When the one hour for the crepe batter was up, I removed it and the marinated chicken from the refrigerator. I placed the cubed chicken pieces onto a plate lined with paper towel, discarded the marinade and patted the chicken with some paper towel because if left too wet, the chicken piecces would steam cook before they seared well. I then went about making my crepes and the batter I made yielded 6 crepes, that I kept warm on a baking pan in the oven preheated at 225 degrees Fahrenheit. All that was left was to make my filling. (For recipe and instructions on how to make basic crepes, click HERE).
I sauteed the marinated chicken pieces on medium high heat and when they were nicely browned, I removed them from the pan and set them aside. My plan was to make a Roasted Tomato Sauce using all the flavourful brown bits from the sauteed chicken in the sauce, so I heated another nonstick skillet over medium high heat and sauteed the red onion, mushrooms, green pepper and sliced black olives, adding the cooked chicken back in when the vegetables were tender but the green pepper still had a little 'bite', or crunch. I lowered the heat under the skillet to medium and added in about a cup and a half of fresh spinach, letting it wilt sightly.
At this point I decided, what the heck, why not crumble in some feta cheese?
I moved the skillet with the chicken and vegetables onto a back burner on low heat to keep warm while I made the roasted tomato sauce. I heated the skillet I had used to sauteed the chicken over medium high heat and added in some sodium reduced chicken broth and brought that to a gentle boil, scraping up all the flavourful brown bits from the chicken. I then added in 1/4 tsp Dijon mustard and gave it a whisk. The roasted tomatoes were now cool enough to handle with my hands so after removing the skin, which I easily pushed off using my fingers, I placed the tomatoes into the pan with the chicken broth and mustard and used a potato masher to break down the tomatoes. I sprinkled the sauce with a pinch or two of dry oregano and let it simmer gently while I filled my crepes.

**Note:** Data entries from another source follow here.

| compound | space group | system | functional | remark | result | measured |
|---|---|---|---|---|---|---|
| LiB2C4 | Amm2 | (010) surface, 3.9 Å film | RPBE | - | density of states within about 0.2 eV of the Fermi level 0.490 states/eV per atom | - |
| trigonal magnesium cadmium selenide (MgCdSe2) | P3m1, trigonal | neutral selenium-on-magnesium antisite (Se_Mg), 36-atom cell | DFT-HSE06 | - | calculated widest gap near the Fermi level 1.994 eV; calculated gap between filled and empty levels 1.994 eV | - |
| scheelite-type KO4I | - | - | PET-OMat-S (machine-learned potential) | - | volume 18.6 Å³ per atom | volume = 17.49 Å³/atom (diffraction) |
| hexagonal zirconium sulfide (ZrS2) | P63mc, hexagonal | - | HSE06@PBE | - | calculated band gap 1.77 eV | ZrS2 (1T octahedral layered, P-3m1): band gap = 1.68 eV |
| orthorhombic Na-Sn compound NaSn2 | Fmmm, orthorhombic | (100) surface plane, 11.6 Å film | DFT-PBEsol | doubtful | density of states within about 0.2 eV of the Fermi level 0.377 states/eV per atom | - |
| orthorhombic cobalt tungsten molybdenum silicide (CoWMo2Si8) | Immm, orthorhombic | - | DFT-PBEsol | - | mean distance from Co to its 10 nearest neighbours 2.549 Å | - |
| tetragonal TaSiC2 | P-4m2, tetragonal | phosphorus-on-carbon substitution (P_C), 1 in 16 | DFT-PBEsol | doubtful: it includes the strain energy of another functional's geometry | substitution energy -0.26 eV | - |
| zinc-blende InP | F-43m, cubic | (110) surface plane, 14.5 Å film | PBE+D4 | - | ionization potential 5.29 eV | ionisation energy = 5.77 eV (single crystal, (110) face, 1x1 surface) |
| Cu2InAlO4 | C2/m | (010) surface, 4.5 Å film | DFT (LDA) | - | surface energy 1.25 J/m² | - |
| orthorhombic titanium tungsten germanide (Ti2WGe6) | C222, orthorhombic | - | DFT (LDA) | doubtful: it includes the strain energy of another functional's geometry | formation energy -0.37 eV per atom | - |
| Mo4SeS3Te4 | - | atomically thin sheet | rSCAN | doubtful | electron affinity 4.74 eV | - |
| SnMoS4 | Cm | - | DFT (LDA) | doubtful: it includes the strain energy of another functional's geometry | formation energy -0.48 eV per atom | - |
| monoclinic gold thallium iodide (AuTlI4) | P21/c, monoclinic | atomically thin sheet, 2 layers | DFT-PBE | - | calculated smallest direct gap 0.389 eV | - |
| spinel Ni2GeO4 | - | - | PBE+U | doubtful | calculated band gap 2.25 eV | - |
| Fe2CoNi | P4/mmm | - | DFT-PBEsol | without LO-TO splitting | highest zone-center phonon frequency 261 cm⁻¹ | - |
| trigonal PtPBr | P3m1, trigonal | neutral bromine-on-platinum antisite (Br_Pt), 27-atom cell, from the pure elements | rev-vdW-DF2 | - | formation energy 0.96 eV | - |
| B20 MnSi | - | neutral manganese vacancy (V_Mn), 32-atom cell, Mn-rich | PET-OMat-S (machine-learned potential) | - | formation energy 1.86 eV | - |
| tetragonal platinum thallium silicide (Pt5TlSi) | P4/mmm, tetragonal | indium-on-thallium substitution (In_Tl), under +2.25% of biaxial strain in the (001) plane (on the ordered crystal's own axes), 1 in 4 | DFT-PBEsol | - | substitution energy -1.38 eV | - |
| hexagonal lead telluride (PbTe) | P63/mmc, hexagonal | (010) surface plane, 15.5 Å film | DFT-HSE06 | - | calculated band gap 0.83 eV | bulk PbTe (phase not stated): band gap = 0.3 eV (300 K, direct, at L point) |
| monoclinic magnesium tungsten oxide (Mg3WO6) | P21/c, monoclinic | - | HSE06@PBE | - | calculated band gap 4.99 eV | - |
| NbWS4 | P-6m2 | V substituting for Nb, 1 in 4 | PBE+D3(BJ) | - | lattice constant a 3.208 Å; lattice constant c 11.97 Å; mean distance from the doped site to its 6 nearest neighbours 2.373 Å; change in volume per atom -1.413 % | - |
| Pt | Fm-3m | - | WC | - | density of states within about 0.4 eV of the Fermi level 1.486 states/eV per atom | - |
| orthorhombic Nb-W-Mo compound Nb2WMo3 | Cmm2, orthorhombic | - | PET-OMat-S (machine-learned potential) | without LO-TO splitting | highest zone-center phonon frequency 244 cm⁻¹ | - |
| tetragonal titanium aluminum silicide (Ti4AlSi3) | I4/mmm, tetragonal | - | revPBE | - | density of states within about 0.4 eV of the Fermi level 0.635 states/eV per atom | - |
| orthorhombic CoSbS | Pbca, orthorhombic | (001) surface plane, 17.3 Å film | DFT-PBEsol | - | mean distance to the nearest neighbour 2.273 Å; distance between the film's outermost nuclei 15.48 Å; shortest distance between two atoms 2.048 Å | - |
| rhombohedral IrCo3GeSi3 | R3, rhombohedral | ruthenium-on-iridium substitution (Ru_Ir), 1 in 4 | SevenNet-l3i5 (machine-learned potential) | - | substitution energy 0.08 eV | - |
| gallium selenide (GaSe) | - | neutral selenium vacancy (V_Se) in a sheet, 36-atom cell | DFT-r2SCAN | - | ionization potential 5.76 eV | - |
| monoclinic tungsten molybdenum sulfide (WMoS4) | Cm, monoclinic | atomically thin sheet, 2 layers | DFT (LDA) | doubtful | electron affinity 4.42 eV | - |
| Mg3ZnS3O | Amm2 | neutral Zn vacancy, 32-atom cell, from the pure elements | DFT-PBEsol | doubtful | formation energy 3.33 eV | - |
| A-Gd2O3 | - | (0001) surface plane, 5.8 Å film | DFT-PBEsol | - | electron affinity 2.92 eV | Gd2O3 (Ia-3): electron affinity = 2.5 eV |
| orthorhombic SnSiO4 | Cmmm, orthorhombic | (010) surface plane, 6.4 Å film | HSE06@PBE | - | calculated smallest direct gap 3.400 eV | - |
| tetragonal cobalt nickel silicide (Co2NiSi6) | I4/mmm, tetragonal | (100) surface plane, 7.6 Å film | DFT-PBE | - | work function 4.99 eV | - |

I placed a crepe on each plate, spooned in some of the chicken and vegetable filling and then spooned about a tablespoon of the roasted tomato sauce over the filling before rolling the crepes up.
I topped each crepe with a little more Roasted Tomato Sauce and crumbled some more feta cheese and served.
The chicken was moist and full of flavour from the garlic, oregano, Dijon mustard, red wine vinegar and olive oil. The vegetables still had a little crunch adding wonderful texture while the roasted tomato sauce was aromatic, warm and inviting, not to mention the perfect blend of sweet and savory and the crumbled feta cheese added a nice little saltiness to the whole dish. Outside of the refrigeration time, the crepes took about 10 minutes to make, the chicken and vegetables were also cooked within that time. Roasting the tomatoes took 40 minutes, another 10 for them to cool, but the sauce then only took about 5 minutes to pull together.
All in all, these Mediterranean Chicken Crepes were extremely easy to make. From the extra virgin oil to the boneless skinless chicken breasts to all those beautiful vegetables, they most definitely were also healthied-up. I estimate the cost per portion to be approximately $3.50 and, without a doubt, these Mediterranean Chicken Crepes delivered iin flavour, eliciting a two thumbs up rating from both my daughter and hubby!
Mediterranean Chicken Crepes with Roasted Tomato Sauce....easy, healthied-up, inexpensive AND delicious!